# Your objective
Let your answer be the line containing "Ni2Al3 (P-3m1), held on the lattice of Rh2Al3, relaxed in PBEsol" and every line below it to the end of the records, copied exactly.

# Information

Relaxed structures: ScGaAl6N8

Biaxial strain was applied to ScGaAl6N8 in the (100) plane. Positive strain is tensile. Indices refer to the conventional cell of the ordered crystal (C2/m). On the tetragonal axes of the simpler crystal in which Ga and Sc aren't told apart, (100) is of the type {001}. The atoms and the rest of the lattice relaxed, so that the only stress is the imposed one.

ScGaAl6N8 (C2/m), -1.5% biaxial strain in the (100) plane, relaxed in PBEsol (VASP):
{"group": "C2/m", "cell": {"a": 9.279, "b": 4.115, "c": 8.106, "beta": 115.9}, "sites": [["Al", "4i", 0.0003, 0.5, 0.7474], ["Al", "4i", 0.2478, 0.5, 0.6219], ["Al", "4i", 0.2498, 0, 0.8727], ["Ga", "2c", 0, 0, 0.5], ["N", "2b", 0, 0.5, 0], ["N", "2d", 0, 0.5, 0.5], ["N", "4i", 0.0002, 0, 0.742], ["N", "4i", 0.2395, 0.5, 0.8693], ["N", "4i", 0.2414, 0.5, 0.3711], ["Sc", "2a", 0, 0, 0]]}

ScGaAl6N8 (C2/m), -0.75% biaxial strain in the (100) plane, relaxed in PBEsol (VASP):
{"group": "C2/m", "cell": {"a": 9.246, "b": 4.146, "c": 8.168, "beta": 116.21}, "sites": [["Al", "4i", 0.0002, 0.5, 0.7471], ["Al", "4i", 0.248, 0.5, 0.6219], ["Al", "4i", 0.2498, 0, 0.8725], ["Ga", "2c", 0, 0, 0.5], ["N", "2b", 0, 0.5, 0], ["N", "2d", 0, 0.5, 0.5], ["N", "4i", 0.0001, 0, 0.742], ["N", "4i", 0.2392, 0.5, 0.869], ["N", "4i", 0.2417, 0.5, 0.3713], ["Sc", "2a", 0, 0, 0]]}

ScGaAl6N8 (C2/m), +0.75% biaxial strain in the (100) plane, relaxed in PBEsol (VASP):
{"group": "C2/m", "cell": {"a": 9.187, "b": 4.209, "c": 8.292, "beta": 116.81}, "sites": [["Al", "4i", 0.0001, 0.5, 0.2535], ["Al", "4i", 0.2483, 0.5, 0.6219], ["Al", "4i", 0.2499, 0, 0.8723], ["Ga", "2c", 0, 0, 0.5], ["N", "2b", 0, 0.5, 0], ["N", "2d", 0, 0.5, 0.5], ["N", "4i", 0.0001, 0, 0.2579], ["N", "4i", 0.2386, 0.5, 0.8686], ["N", "4i", 0.2423, 0.5, 0.3717], ["Sc", "2a", 0, 0, 0]]}

ScGaAl6N8 (C2/m), +1.5% biaxial strain in the (100) plane, relaxed in PBEsol (VASP):
{"group": "C2/m", "cell": {"a": 9.16, "b": 4.24, "c": 8.353, "beta": 117.1}, "sites": [["Al", "4i", 0.0003, 0.5, 0.2538], ["Al", "4i", 0.2485, 0.5, 0.6219], ["Al", "4i", 0.2499, 0, 0.8722], ["Ga", "2c", 0, 0, 0.5], ["N", "2b", 0, 0.5, 0], ["N", "2d", 0, 0.5, 0.5], ["N", "4i", 0.0002, 0, 0.2578], ["N", "4i", 0.2384, 0.5, 0.8683], ["N", "4i", 0.2426, 0.5, 0.372], ["Sc", "2a", 0, 0, 0]]}

ScGaAl6N8 (C2/m), +1.5% biaxial strain in the (100) plane, other dimensions held, relaxed in PBEsol (VASP):
{"group": "C2/m", "cell": {"a": 9.243, "b": 4.24, "c": 8.353, "beta": 116.85}, "sites": [["Al", "4i", 0.0002, 0.5, 0.7463], ["Al", "4i", 0.2484, 0.5, 0.6216], ["Al", "4i", 0.25, 0.5, 0.1279], ["Ga", "2c", 0, 0, 0.5], ["N", "2b", 0, 0.5, 0], ["N", "2d", 0, 0.5, 0.5], ["N", "4i", 0.0001, 0, 0.7421], ["N", "4i", 0.2387, 0.5, 0.8684], ["N", "4i", 0.2421, 0.5, 0.3717], ["Sc", "2a", 0, 0, 0]]}

Relaxed structures: Rh2Al3

In Rh2Al3, every Rh atom was replaced by Ni or Pd. Each began in the structure of Rh2Al3, and the atoms and the lattice relaxed within its symmetry.

Rh2Al3 (P-3m1), relaxed in TM (VASP):
{"group": "P-3m1", "cell": {"a": 4.152, "c": 5.09}, "sites": [["Al", "1a", 0, 0, 0], ["Al", "2d", "1/3", "2/3", 0.6449], ["Rh", "2d", "1/3", "2/3", 0.155]]}

Rh2Al3 (P-3m1), relaxed in AM05 (SIESTA):
{"group": "P-3m1", "cell": {"a": 4.159, "c": 5.1}, "sites": [["Al", "1a", 0, 0, 0], ["Al", "2d", "1/3", "2/3", 0.6454], ["Rh", "2d", "1/3", "2/3", 0.1548]]}

Ni2Al3 (P-3m1), relaxed in TM (VASP):
{"group": "P-3m1", "cell": {"a": 3.992, "c": 4.853}, "sites": [["Al", "1a", 0, 0, 0], ["Al", "2d", "1/3", "2/3", 0.647], ["Ni", "2d", "1/3", "2/3", 0.1445]]}

Pd2Al3 (P-3m1), relaxed in r2SCAN (our DFT code):
{"group": "P-3m1", "cell": {"a": 4.219, "c": 5.158}, "sites": [["Al", "1a", 0, 0, 0], ["Al", "2d", "1/3", "2/3", 0.6458], ["Pd", "2d", "1/3", "2/3", 0.1568]]}

Pd2Al3 (P-3m1), relaxed in TM (VASP):
{"group": "P-3m1", "cell": {"a": 4.204, "c": 5.15}, "sites": [["Al", "1a", 0, 0, 0], ["Al", "2d", "1/3", "2/3", 0.6441], ["Pd", "2d", "1/3", "2/3", 0.1541]]}

Pd2Al3 (P-3m1), relaxed in HSE06 (our DFT code):
{"group": "P-3m1", "cell": {"a": 4.214, "c": 5.164}, "sites": [["Al", "1a", 0, 0, 0], ["Al", "2d", "1/3", "2/3", 0.645], ["Pd", "2d", "1/3", "2/3", 0.1555]]}

Ni2Al3 (P-3m1), held on the lattice of Rh2Al3, relaxed in r2SCAN (our DFT code):
{"group": "P-3m1", "cell": {"a": 4.159, "c": 5.096}, "sites": [["Al", "1a", 0, 0, 0], ["Al", "2d", "1/3", "2/3", 0.652], ["Ni", "2d", "1/3", "2/3", 0.1441]]}

Ni2Al3 (P-3m1), held on the lattice of Rh2Al3, relaxed in PBEsol (our DFT code):
{"group": "P-3m1", "cell": {"a": 4.153, "c": 5.084}, "sites": [["Al", "1a", 0, 0, 0], ["Al", "2d", "1/3", "2/3", 0.6512], ["Ni", "2d", "1/3", "2/3", 0.1435]]}

Ni2Al3 (P-3m1), held on the lattice of Rh2Al3, relaxed in TM (VASP):
{"group": "P-3m1", "cell": {"a": 4.152, "c": 5.09}, "sites": [["Al", "1a", 0, 0, 0], ["Al", "2d", "1/3", "2/3", 0.6503], ["Ni", "2d", "1/3", "2/3", 0.1418]]}

Ni2Al3 (P-3m1), held on the lattice of Rh2Al3, relaxed in HSE06 (our DFT code):
{"group": "P-3m1", "cell": {"a": 4.146, "c": 5.093}, "sites": [["Al", "1a", 0, 0, 0], ["Al", "2d", "1/3", "2/3", 0.6522], ["Ni", "2d", "1/3", "2/3", 0.1436]]}

Ni2Al3 (P-3m1), held on the lattice of Rh2Al3, relaxed in AM05 (SIESTA):
{"group": "P-3m1", "cell": {"a": 4.159, "c": 5.099}, "sites": [["Al", "1a", 0, 0, 0], ["Al", "2d", "1/3", "2/3", 0.6512], ["Ni", "2d", "1/3", "2/3", 0.1434]]}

# Response to the task
Ni2Al3 (P-3m1), held on the lattice of Rh2Al3, relaxed in PBEsol (our DFT code):
{"group": "P-3m1", "cell": {"a": 4.153, "c": 5.084}, "sites": [["Al", "1a", 0, 0, 0], ["Al", "2d", "1/3", "2/3", 0.6512], ["Ni", "2d", "1/3", "2/3", 0.1435]]}

Ni2Al3 (P-3m1), held on the lattice of Rh2Al3, relaxed in TM (VASP):
{"group": "P-3m1", "cell": {"a": 4.152, "c": 5.09}, "sites": [["Al", "1a", 0, 0, 0], ["Al", "2d", "1/3", "2/3", 0.6503], ["Ni", "2d", "1/3", "2/3", 0.1418]]}

Ni2Al3 (P-3m1), held on the lattice of Rh2Al3, relaxed in HSE06 (our DFT code):
{"group": "P-3m1", "cell": {"a": 4.146, "c": 5.093}, "sites": [["Al", "1a", 0, 0, 0], ["Al", "2d", "1/3", "2/3", 0.6522], ["Ni", "2d", "1/3", "2/3", 0.1436]]}

Ni2Al3 (P-3m1), held on the lattice of Rh2Al3, relaxed in AM05 (SIESTA):
{"group": "P-3m1", "cell": {"a": 4.159, "c": 5.099}, "sites": [["Al", "1a", 0, 0, 0], ["Al", "2d", "1/3", "2/3", 0.6512], ["Ni", "2d", "1/3", "2/3", 0.1434]]}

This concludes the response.